(Globes (Tel Aviv) Via Acquire Media NewsEdge) June 17--Mobile carrier Cellcom Israel Ltd. (NYSE:CEL; TASE:CEL) will offer Internet protocol television (IPTV) services, also known as over the top television (OTT TV). The board of directors made the decision today, which realizes the carrier's strategy to become a telecommunications group
Cellcom did not disclose how it will enter the market, but it will likely involve a combination of digital terrestrial television Idan + with IPTV broadcasts. Entry into the television market is vital for Cellcom, a unit of IDB Development Corporation Ltd. (TASE:IDBD), as this is a new high risk-very low profit business. The decision will cause rival carrier, Orange franchisee Partner Communications Ltd. (Nasdaq: PTNR; TASE: PTNR), to enter the IPTV market as well, which will presumably result in competition that will affect prices.

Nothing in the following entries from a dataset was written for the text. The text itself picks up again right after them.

CoRhNiAl3 in P4mm
functional: PET-OMat-S (machine-learned potential)
volume: 12.4 Å^3/atom

RuCoIr2Si8 in P2/m
functional: PBE
remark: doubtful: it includes the strain energy of another functional's geometry
heat of formation: -0.40 eV atom⁻¹

rock-salt TiC in Fm-3m, under biaxial strain of -0.75% in the (001) plane
functional: MEAM (force field)
volume: 10.7 Å^3/atom
lab value: unstrained TiC (Fm-3m): volume = 10.13 Å³/atom (diffraction)

GeSSe in Cc, -1% uniaxial strain along [001]
functional: PBEsol
ΔE vs. the undeformed cell: 0.301 meV atom⁻¹
σ (uniaxial, tension positive): -0.369 GPa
DFT results

According to DFT (r2SCAN), ZnTe has a calculated E_g (direct) of 1.681 eV. As measured, ZnTe (F-43m) has a band gap of 2.28 eV (cubic, 300 K, direct).
At the DFT (PBE) level, TbNi4As12 (Im-3) shows a formation enthalpy of -0.27 eV/atom.
At the revPBE level, alpha-Ti shows a N(E) within ~0.2 eV of E_F of 1.038 states/eV per atom and an average Fermi velocity of 2.806 10⁵ m/s.
According to PET-MAD-S 1.6 (machine-learned potential), ordered In1.5Al0.5PN (Cm) has a formation enthalpy of -0.22 eV/atom.
According to DFT (PBE), Sr3FeTeO7 (I4mm) has a mass per unit volume of 5.308 g/cm3, an avg. NN distance r_NN of 2.136 Å, a lattice parameter a of 4.020 Å, a c-axis length of 21.61 Å and an average Te-site bond length (6 nearest neighbors) of 2.036 Å.
At the DFT (PBEsol) level, NaBiS2 (I4_1/amd) shows a calculated E_g (direct) of 0.905 eV. When NaBiS2 (alloy, Fm-3m) is measured, the band gap is 1.4 eV (nanostructure, optical absorption).
According to PET-OMat-S+D3(BJ) (machine-learned potential), In2BPAs2 (I-4m2) (remark: without LO-TO splitting) has a highest optical phonon frequency at Γ of 538 cm-1.
At the DFT (PBE) level, hexagonal GaP (applied [11-20]–[0001] shear of +1.2%) shows an avg. NN distance r_NN of 2.377 Å, a shortest center-to-vertex distance in the P coordination polyhedron of 2.377 Å and a maximum first-shell bond length around phosphorus of 2.392 Å.
At the r²SCAN+rVV10 level, CsCl-type TlI (Pm-3m) shows a bulk modulus of 23 GPa. When TlI (Cmcm) is measured, the bulk modulus is 17.1 GPa.
At the DFT (PBEsol) level, ordered CdS0.75Te0.25 (P3m1) ((0001) in-plane biaxial strain of -1.2%) shows an out-of-plane strain ε_⊥ for the (0001) orientation of 1.090 %.
According to DFT (LDA), Hf2CN (Imma) (remark: doubtful: it includes the strain energy of another functional's geometry) has a total energy with respect to the R-3m-ordered phase of -1.690 meV atom⁻¹.
At the SCAN level, orthorhombic NaOH ((001) in-plane biaxial strain of +1.5%) shows an electron band mass of 0.50 m_e.
According to DFT (PBE), ordered Ge1.5Si1.5N4 (Pm) has a hole effective mass (harmonic mean over directions) of 1.269 m_e.
According to DFT (LDA), ZrIr4Zn (F-43m) has a N(E) within ~0.2 eV of E_F of 0.795 states/eV per atom.
At the MACE-MPA-0 (machine-learned potential) level, SnSi5 (Imm2) (at a pressure of 1.5 GPa) shows a wavenumber of the lowest-lying optical phonon at the Brillouin zone centre (negative if imaginary) of 103.3 cm-1.
At the DFT (PBE) level, CoF2 (P4_2/mnm) ((001) in-plane biaxial strain of -3.6%) shows a magnetic moment per atom of 0.00 Bohr magnetons per atom.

Calculated properties

1. W3FeNi2B [Fd-3m]: GGA-PBE lattice constant a 11.18 Å
2. Pb3Ti2SnO9 [P4mm], under biaxial strain of +1.5% in the (001) plane: r²SCAN (remark: doubtful: it includes the strain energy of another functional's geometry) energy relative to the unstrained cell 1.955 meV/atom
3. Pb2ZrTiO6 [R3m]: PW91 energy relative to the Pmm2 structure 4.26 meV/atom
4. GeSiO4 [Pc]: DFT-LDA hole mass (harmonic mean over directions) 3.617 m_e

Israel's television market is controlled by Bezeq Israeli Telecommunication Co. Ltd. (TASE: BEZQ) unit DBS Satellite Services (1998) Ltd. (YES) via satellite and Hot Telecommunication Systems Ltd. (TASE: HOT.B1) via cable. Consumer prices are high because of the lack of competition. High content costs and providers' difficulty in acquiring customers are the main obstacles to expanding competition. Cellcom believes that these problems are solvable with IDan + and IPTV.
Cellcom had previously said that it would not enter the sector until the conditions were ready. It changed its mind, albeit only declaratively and not operationally, even though landline communications and use of Bezeq and Hot's infrastructures (the wholesale market) have not been settled.